On 12/24/20 8:34 PM, buz.hr...@seznam.cz wrote:
Hi Debian people ;-),
After having some issues with Fedora last year I decided to reinstall all my
servers to Debian 10. I'm supper happy with Debian except one repeating issue I
have with QEMU-KVM hosts that is very difficult to reproduce so I would like to
discuss it first before I open a new bug. Could you please discuss it with me?
;-)
I noticed that when I run VMs for a long period of time (a couple of days) one
or multiple VMs quite often stuck. It is not possible to connect the stuck VMs
using virt-manager and their serial consoles don't respond.
It is not possible to shut them down ("virsh shutdown vm"). Sometimes the stuck VMs can be powered
down ("virsh destroy vm") but in most cases "virsh destroy" doesn't work. In that case
the only thing to do is to shut down rest of running VMs (that do respond) and reboot the host.
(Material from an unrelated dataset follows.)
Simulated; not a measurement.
{"formula": "Rh3Pt", "space_group": "Pm-3m", "property": "Bader charges", "method": {"name": "r²SCAN, with Bader's analysis of the density", "program": "our DFT code", "known_error": "In our tests on over 100 crystals, our DFT code's and VASP's mean charges of an element differed by 0.01 e in the median, and by about 0.3 e at most, in perchlorates, where our DFT code's match a calculation with all the electrons."}, "notes": ["A Bader charge is not an oxidation state: in a salt it's usually smaller, and in an alloy it also counts how the atoms share the space.", "Our own script averages the atoms' charges, and gives any maximum of the density on a bond between two like atoms of a non-metal or metalloid to those atoms.", "Electrons between the atoms, as in an electride, count as an atom's unless the density has a maximum there.", "The values leave out spin–orbit coupling."], "values": {"mean_charges_e": {"Rh": 0.1, "Pt": -0.3}, "mean_basin_volumes_Å3": {"Rh": 13.6, "Pt": 15.7}}, "structure": {"cell": {"a": 3.835}, "sites": [["Rh", "3c", 0, 0.5, 0.5], ["Pt", "1a", 0, 0, 0]], "relaxed_in": "r²SCAN", "starting_structure": "a calculated one from the Materials Project"}, "ground_state": {"method": "r²SCAN", "program": "our DFT code", "energy_above_hull_meV_per_atom": 3, "magnetic_order": "none"}, "run_times": {"this_property": ["Our DFT code, r²SCAN single point with Bader charges (4 atoms, 3,456 k-points): 10 s on 4 vCPUs (AMD EPYC)."]}}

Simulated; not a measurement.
{"formula": "TiFeP", "space_group": "Pnma", "property": "magnetic ground state among collinear orders", "method": {"name": "r²SCAN", "program": "dft", "known_error": "On metals of V to Ni other than oxides and halides in our tests, it told rightly whether a magnet has a net moment or is an antiferromagnet in 82 of 96, made strong magnets' net moments 14% too large on average, and gave moments to 13 of 22 that have no magnetic order."}, "notes": ["The moments are spins alone, and a site's is that within a sphere whose radius is about 0.4 of its atom's shortest bond.", "r²SCAN puts the magnetic metals Cr, Fe and Co too low in energy beside many of their compounds, so one that has been made can seem unstable, most of all where that element is among its competing phases.", "r²SCAN can give a metal moments that are too large, or that the real one lacks, and can choose the wrong order."], "caution": "Some of these results are doubtful; see the notes after them.", "values": {"magnetic_order": "antiferromagnetic", "kind_of_order_is_decided_in_this_method": true, "net_moment_μB_per_formula_unit": 0.0, "site_moments_μB": {"Fe": [2.05, -2.05]}, "list_of_orders": [{"order": "the ground state's order (spins opposed in none of the Fe–Fe pairs at 2.55 Å and all at 4.07 Å)", "energy_meV_per_magnetic_atom": -96}, {"order": "spins opposed in none of the Fe–Fe pairs at 2.55 Å and half at 4.07 Å", "energy_meV_per_magnetic_atom": -68}, {"order": "spins opposed in all of the Fe–Fe pairs at 2.55 Å and all at 4.07 Å", "energy_meV_per_magnetic_atom": -12.1}, {"order": "parallel spins", "energy_meV_per_magnetic_atom": 0}]}, "structure": {"cell": {"a": 6.114, "b": 3.433, "c": 7.189}, "sites": [["Ti", "4c", 0.0344, 0.25, 0.1692], ["Fe", "4c", 0.1355, 0.25, 0.5635], ["P", "4c", 0.2604, 0.25, 0.8689]], "relaxed_in": "r²SCAN", "starting_structure": "a calculated one from the Materials Project"}, "ground_state": {"method": "r²SCAN", "program": "dft", "energy_above_hull_meV_per_atom": 16}, "notes_on_the_results": {"notes": ["By their coarse meshes of k-points, the list's energies can be several meV off.", "The crystal lies 16 meV per atom above another structure of this formula, one from the Materials Project in space group P-62m.", "Spins are parallel out to 3.43 Å, and opposed in all of the Fe–Fe pairs at 4.07 Å and in all at 4.22 Å. The spins form (100) layers 1.4 to 1.7 Å apart, two up and two down.", "This is the lowest state found from 26 collinear starts. The list's distances and energies, per Fe, are from rougher runs with fewer k-points, on one structure close to the final one. With the two compared states relaxed and with the full k-points, this state lies 52 meV per Fe below parallel spins. The list leaves out further states, from +5.7 up."]}}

From my past experience, we had had very similar issue on old Ubuntu,
which had chance to show hung tasks and extremely low IO performance
after snapshot been made.
Turns out, It was mega-obscure bug around race condition somewhere in
the kernel, because fallocated file for filesystem is not the same as
dully 'dd-ed' (we've used raw images). There is about 70% chance your
case in not that bug, but to confirm/reject it, try to run VMs with raw
images (no qcow2) which was dd if=/dev/zero of=image.img before been
seeded with OS. If they stop showing this type of behavior, you have
direction to investigate. If problem persists, then it's something
different.